How valuable is your scholarship? How much do your ideas contribute to knowledge about the world, about one small part of it, about the small part of it concerned with Milton’s poetics? Are you an expert?
Try this (say it with me): “My work has value; my ideas are interesting and my research is thorough. I know my field very well. My ideas add something new to the conversation. I am an expert on [X].”
Was that really hard? Awkward? Maybe, in fact, actually painful?
I work in contemporary digital media studies–stuff like blogs, and Twitter, and Facebook, and YouTube, and media design. Issues I research are in the news all. the. time. And in the news, there’s always some professor opining on privacy in the digital age, on social media in municipal political campaigns, on ‘kids these days’ and their dumbass online behaviours. Usually, that professor is someone who is not me, and you can ask my husband what I do when I see this: there’s usually a smacking of the newspaper page, a shout of “I read that guy!”, and then briefly “why why why don’t they call me?” which is immediately followed by (can you see this coming?) …
I’m not worthy. My scholarship is lame and no one reads it. I’m not important enough. I’m dumb. I should just quit right now and crawl in a hole and eat some worms and then self-flagellate.
I was listening this summer to Brooke Gladstone interview new media scholar and pundit Clay Shirky on On The Media on the question of the lack of women doing precisely these kinds of interviews in popular media [transcript here!]. He said this: “Women put each other forward, men put women forward, men put themselves forward. Women never put themselves forward” for media notice.
Then he said this: “I think the concern for how other people think about you is one of the sources of essentially work paralysis among women [….] One of the big skills is to be able to do what you want to do without caring what other people think.”
I’ve been thinking really hard about this for a couple of months now. Earlier this week, screwing up my courage, I wrote an email to a national radio show and told them that they should put me on their [virtual] Rolodex. I told them that my work was innovative and valuable and that I’m fun to talk to and that I have skills at making scholarship interesting to a general audience.
Then I blamed Clay Shirky for my forwardness, in a kind of cop-out. Because it made my skin crawl to be so forward.
You know what? They emailed me back within two hours, told me they’re always looking for better gender representation (remember, I work on digital media). They said they’ll call. They thanked me for reaching out. They thanked me. I almost passed out.
That was really hard to do. And it’s hard to even tell you about it, because I feel like a self-aggrandizing jerk. I feel I will be judged, as Brooke Gladstone suggested to Shirky, like women tend to be: “[You] have to acknowledge the fact that when women put themselves out there, they’re called ‘biatches.’ The word ‘shrill’ is applied to them. They are not called ‘leaders.’ They are not called ‘strong.'”
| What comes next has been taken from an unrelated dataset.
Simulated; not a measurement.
{"formula": "BaPt5Sn3", "space_group": "Cmcm", "property": "plasma frequency and Fermi velocity", "method": {"name": "r²SCAN", "program": "The DFT code and BoltzTraP2 26.3.1", "known_error": "In our tests on 28 metals, its plasma frequencies missed the measured ones by 13% in the median and were mostly too high, most of all in the magnets Fe and FeSn, at 1.7 and 2.6 times the measured."}, "notes": ["BoltzTraP2 interpolated the bands from 648 irreducible k-points. The sums over the Fermi surface are at 300 K, without spin–orbit coupling. The plasma frequency is Drude's, unscreened. All electrons are taken to have one mean free path λ, which isn't calculated. Correlations that make electrons heavier are left out."], "structure": {"cell": {"a": 4.208, "b": 13.735, "c": 13.549}, "sites": [["Ba", "4c", 0, 0.1709, 0.25], ["Pt", "4a", 0, 0, 0], ["Pt", "8f", 0, 0.1903, 0.5787], ["Pt", "8f", 0, 0.4685, 0.1459], ["Sn", "4c", 0, 0.9028, 0.25], ["Sn", "8f", 0, 0.3726, 0.5322]], "relaxed_in": "r²SCAN", "starting_structure": "a calculated one from the Alexandria database"}, "values": {"plasma_frequency_eV": 3.08, "rms_fermi_velocity_1e5_m_per_s": 4.61, "resistivity_times_mean_free_path_1e-16_ohm_m2": 25.6, "lowest_plasma_frequency_eV": 2.48, "highest_plasma_frequency_eV": 3.61, "resistivity_times_mean_free_path_along_best_axis_1e-16_ohm_m2": 19.8, "resistivity_times_mean_free_path_along_worst_axis_1e-16_ohm_m2": 37.0}, "ground_state": {"method": "r²SCAN", "program": "dft", "energy_above_hull_meV_per_atom": 44, "magnetic_order": "none"}, "notes_on_the_results": {"notes": ["The plasma frequency is 3.61 eV along a, 3.04 along c and 2.48 along b, with a root mean square of 3.08. On their own k-mesh, these sums have 0.37 states per eV and atom at the Fermi level.", "The resistivity times λ is 19.8 × 10⁻¹⁶ Ω m² along a, 25.3 along c and 37.0 along b, with a harmonic mean of 25.6."]}, "run_times": {"this_property": ["r²SCAN single point with band energies, 7 runs (18 atoms, 180 k-points): from 38 s (bands at 114 k-points) to 3.2 min (bands at 648 k-points) on 16 vCPUs (Intel Xeon), summing to 13 min.", "BoltzTraP2, band interpolation and Boltzmann transport, 4 runs (18 atoms, 8 bands): from 3 s (50 irreducible k-points) to 8 s (648 irreducible k-points) on 4 vCPUs (AMD EPYC), summing to 21 s.", "Together these used 3.5 vCPU-hours."]}}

Do you hide your light under a bushel, dear reader? Maybe you work on cycle plays, and there’s not a lot of media calls for that. But when the university is looking for someone to participate in a lecture series in honour of a big anniversary, do you put yourself forward? When you get something published, do you make sure your colleagues know? Maybe there’s a brag-board in your department: are you on it? Or more simply, when someone asks you about your work, do you tell them your big idea, or do you tell them everything you think is wrong or inadequate about it?
Increasingly, I think, this is a world in which good things come to people who go out and get them. Toiling in obscurity hoping to one day have your obscure labours rewarded or even simply recognized is … well, it’s not likely. Talking yourself down in the hope that someone might correct you is a self-defeating strategy.
Maybe you don’t want to be on TV, or interviewed on the radio. I understand my dreams of a total takeover of CBC, one talking-head interview at a time, are perhaps not universally shared. But I’m sure you do want your work to be read, to have an impact. Otherwise, why do it at all? Is there something you can do to make that impact more likely, to shine your light for all to see?
If we can’t talk ourselves aggressively up, do you think we might manage to stop talking ourselves down?